BrandZ’s annual ranking of the world’s 100 most valuable brands now includes 23 from the B2B sector. This is up from 14 in 2006, and reflects increased investment in brand-building, as companies recognise the power of a strong brand to drive revenues.
What unites the most successful companies in this list is that they’ve built their brand strategy around a single ‘big idea’. In an age of increased transparency having clarity of purpose, standing for something unique and genuinely striving to improve customers’ lives plays a huge role in predisposing people to purchase. IBM, the world’s second most valuable B2B brand, leads the way here with its ‘Smarter Planet’ ethos which connects with audiences on both a rational and emotional level.
Driving this engagement is the increased use of sophisticated analytical tools to understand purchase habits and buying signals, and prioritise leads. After Dell’s European marketing team introduced predictive analytics it was able to cut the number of leads sent to sales by half, while at the same time almost doubling revenues.
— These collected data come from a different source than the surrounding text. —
According to DFT (r2SCAN), LaYS2 in R-3m has a permittivity at 633 nm (ε1) of -4.3 and a permittivity at 633 nm (ε2) of 2.4.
First-principles data

With DD-PBE0 on HSE06 geometries, we obtain for Sc<sub>Hf</sub> in monoclinic hafnium(IV) oxide (space group P2<sub>1</sub>/c) (charge 0, spin 1/2, about C1 symmetry, nucleus: Hf with 7 O at 2.04 to 2.23 Å, 2.23 Å from the atom with the most spin) (remark: a lower, rearranged state exists) a net spin on the atom (in its Voronoi cell) of -0.011 electrons.
With DD-PBE0 on HSE06 geometries, we obtain for Mn<sub>i</sub> in diamond cubic elemental silicon (charge +1, spin 2, about C3v symmetry, nucleus: Si with 4 Si at 2.35 to 2.43 Å and 1 Mn at 2.40 Å, 2.4 Å from the atom with the most spin) a net spin on the atom (in its Voronoi cell) of 0.059 electrons.
Calculations on a B<sub>C</sub>-C<sub>i</sub> pair in 4H-carborundum (space group P6<sub>3</sub>mc) (4H polytype, charge 0, spin 1/2, on the quasi-cubic site of C, about Cs symmetry, nucleus: Si with 3 C at 1.86 to 1.88 Å and 1 B at 1.90 Å, 2.56 Å from the atom with the most spin) with PBEsol on HSE06 geometries (remark: this charge is never the stable one) yield a net spin on the atom (in its Voronoi cell) of 0.068 electrons.
With HSE, we obtain for a Ge<sub>Si</sub>-H<sub>i</sub> pair in β-trisilicon tetranitride (charge 0, spin 1/2, about Cs symmetry, nucleus: Si with 4 N at 1.71 to 1.77 Å, 2.77 Å from the atom with the most spin, mean of 2 alike) (remark: this charge is never the stable one) a net spin on the atom (in its Voronoi cell) of 0.002 electrons and a net d spin on the atom (in its PAW sphere) of 0.001 electrons.
With PBEsol on HSE06 geometries, we obtain for a F<sub>O</sub>-H<sub>i</sub> pair in sinoite (disilicon dinitride oxide) (charge -1, spin 1/2, about Cs symmetry, nucleus: F with 2 Si at 1.90 to 1.94 Å, part of the defect, 1.9 Å from the atom with the most spin) (remark: this charge is never the stable one) a net spin on the atom (in its Voronoi cell) of 0.074 electrons.
Calculations on a P<sub>Ge</sub>-V<sub>Si</sub> pair in zinc blende Si<sub>0.5</sub>Ge<sub>0.5</sub> (an ordered alloy, charge -1, spin 1, about C3v symmetry, nucleus: Si with 4 Ge at 2.40 to 2.41 Å, 6.23 Å from the atom with the most spin, mean of 6 alike) with r2SCAN on HSE06 geometries (remark: the ground state is unsure) yield a net spin on the atom (in its Voronoi cell) of 0.019 electrons.
Calculations on Ga<sub>As</sub> in zinc blende gallium monoarsenide (space group F-43m) (charge -1, spin 1/2, about C3v symmetry, nucleus: Ga with 4 Ga at 2.38 to 2.55 Å, part of the defect and with the most spin) with r2SCAN on HSE06 geometries yield a net spin on the atom (in its Voronoi cell) of 0.218 electrons.
With DD-PBE0 on HSE06 geometries, we obtain for P<sub>i</sub> in cubic indium monophosphide (space group F-43m) (charge +2, spin 1/2, about C3v symmetry, nucleus: P with 3 P at 2.34 Å and 3 In at 2.91 Å, part of the defect and with the most spin) (remark: this charge is never the stable one) a net spin on the atom (in its Voronoi cell) of 0.471 electrons.
Calculations on a F<sub>O</sub>-H<sub>i</sub> pair in alpha-quartz silicon(IV) oxide (charge +1, spin 1/2, about C1 symmetry, nucleus: F with 2 Si at 1.73 to 1.79 Å, part of the defect, 3.77 Å from the atom with the most spin) with PBEsol on HSE06 geometries (remark: this charge is never the stable one) yield a net spin on the atom (in its Voronoi cell) of 0.001 electrons.
Calculations on Ni<sub>i</sub> in wurtzite gallium mononitride (charge +1, spin 1/2, about Cs symmetry, nucleus: Ga with 4 N at 1.90 to 2.10 Å and 1 Ni at 2.31 Å, 2.31 Å from the atom with the most spin, mean of 2 alike) with r2SCAN on HSE06 geometries yield a net spin on the atom (in its Voronoi cell) of -0.002 electrons.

The ‘data revolution’ has also led to an ever more detailed understanding of the decision journey. This is enabling B2B marketers to optimise campaign activity and develop genuinely customer-centric content which moves brand communications from ‘announcements’ to ‘conversations’. Universally, brands are talking less about their products and focusing instead on the issues facing their customers. Strong examples of this include IBM’s Security Intelligence website, which directly addresses the challenges of IT professionals, and SAP’s C-Suite D!gitalist magazine which features thought leadership articles from independent industry voices.
The finesse shown in using digital channels is understandable given how rapidly decision-making groups are evolving: 46% of buyers researching B2B products today are millennials, compared with 27% in 2012, with 70% of those using video across the purchase path (Google and Millward Brown Digital). And you know there’s a significant shift taking place when a 120-year-old behemoth like GE starts talking about ‘emoji science’, and creating outstanding emotive video content such as its ‘Unimpossible Missions’ series to showcase the science behind its industrial products.
This approach to creating content designed to evoke an emotional response is universal amongst the most powerful B2B brands. Completely logical when in most markets the ‘brand’ is the only differentiating factor, and changing how customers feel about it the most effective way to stand out. This is why HP’s new CMO Antonio Lucio’s remit last year was to ‘bring back heart’ to the brand, and is an approach captured beautifully in Intel’s award winning ‘If Cables Were People’ campaign, which personifies and brings humour to the frustrating problems of trying to present from a laptop.
Now, of course, not many organisations have the marketing budgets of these 23 world-beating brands – but their sustained value shows that brand-building is a worthwhile investment: the stronger a brand, the more able it is to withstand the macro-factors that batter the categories B2B businesses operate in.